I had labelled it: Lake Windermere: View towards Helvellyn. A few days ago I had an email pointing out that the word Lake in the title is redundant. This body of water is simply Winder-mere. Mere is just another term for a lake.
I agree and have re-labelled the photograph.
In a follow-up email, however, my correspondent added
I think that 'the media' is largely responsible for the misuse, and also for its acceptance among the general public, few of whom care much about the language anyway.
Regardless of the reason for it happening, or for its acceptance, the fact remains that it betrays a lack of understanding of the english language ... sad then that so many perpetrators actually make their living from use of that language.
I thought I'd do a bit of investigation and the name Lake Windermere does seem to crop up on the websites of various local businesses and others whom you might have thought would have known better.
Even Windermere Lake Cruises on whose boat we sailed, uses the term at one stage.
One site that avoids the pitfall and has some stunning pictures is the Visit Cumbria site.

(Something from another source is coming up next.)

Machine-learning estimates

We ran ML-DFT-r2SCAN on Mg2Co3Ag3 [Pmn21] and found that its shear modulus G is 38.3 GPa.
We ran ML-DFT-r2SCAN on the (001) surface of Sr3Bi2(AsO4)4 [C2/c] and found that its surface formation energy is 0.62 J m⁻².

Properties predicted by machine learning for materials that may not exist.

When Mn2Co9B16As in P-4 is calculated with ML-DFT-r2SCAN, the E_coh is 5.56 eV/atom. When caesium calcium fluoride in Pm-3m is calculated with ML-DFT-r2SCAN, the predicted direct band gap deformation potential ∂Eg,dir/∂ln V is -6.46 eV. When Au2SnVSe4 in P2_1/m is calculated with ML-r²SCAN+rVV10, the lowest bare plasma energy over all polarisations is 1.01 eV. We ran ML-r²SCAN+rVV10 shifted to the HSE06 gap on C16H16Cl2AlIO3 in P-1 and found that its photon energy hν at the 10 per micron onset of direct absorption is 4.41 eV. When BaCaNi2O4 in Amm2 (at 300 K) is calculated with ML-DFT-r2SCAN, the lattice contribution to the thermal conductivity is 3.8 W m⁻¹ K⁻¹. When YRu in P4/mmm is calculated with ML-DFT-r2SCAN, the net magnetic moment μ is 0.001 μ_B/atom. When a lithium-on-mercury substitution in HgCd2Se3 in Cc (in the growth that favours it most) is calculated with ML-r²SCAN+rVV10 with HSE06 band edges (remark: further charges may be stable), the formation energy at the VBM for charge state -1 is 0.84 eV. When Ba2MgAgPtAuF14 in P2_1/c is calculated with ML-DFT-r2SCAN, the E(VB) − E(VB−1) is 0.000 eV. When the (113) surface of TbAsSe3 in P21/m (from the bulk band edges) is calculated with ML-r²SCAN+rVV10 (remark: 4f levels left out), the conduction band minimum below the vacuum level is 4.60 eV. We ran ML-r²SCAN+rVV10 on C6H8Cl2N4S2 in P2_1/c and found that its elastic stiffness C44 is 10.1 GPa. We ran ML-r²SCAN shifted to the HSE06 gap on Li3PtGa3O8 in R-3m and found that its static index of refraction (electronic only) is 1.96. We ran ML-DFT-r2SCAN on MgPd3Cu2 in Cmmm and found that its C_abs/V of a small sphere in water (700–1350 nm) is 4.89 μm²/μm³.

Windermere, the town, was originally known as Birthwaite, but when the railway arrived in 1847, the station was named Windermere and the town developed quickly around the station, with hotels, boarding houses and shops eventually spreading down the hill to merge with Bowness.
One might well question why the National Park was called the Lake District when there is only one lake (Bassenthwaite Lake) while the rest are meres, tarns or waters.
The Wikipedia List of tautological place-names not only includes Lake Windermere but also Wastwater, being a combination of the Old Norse "vatn" and the Old English "wæter", meaning waterwater.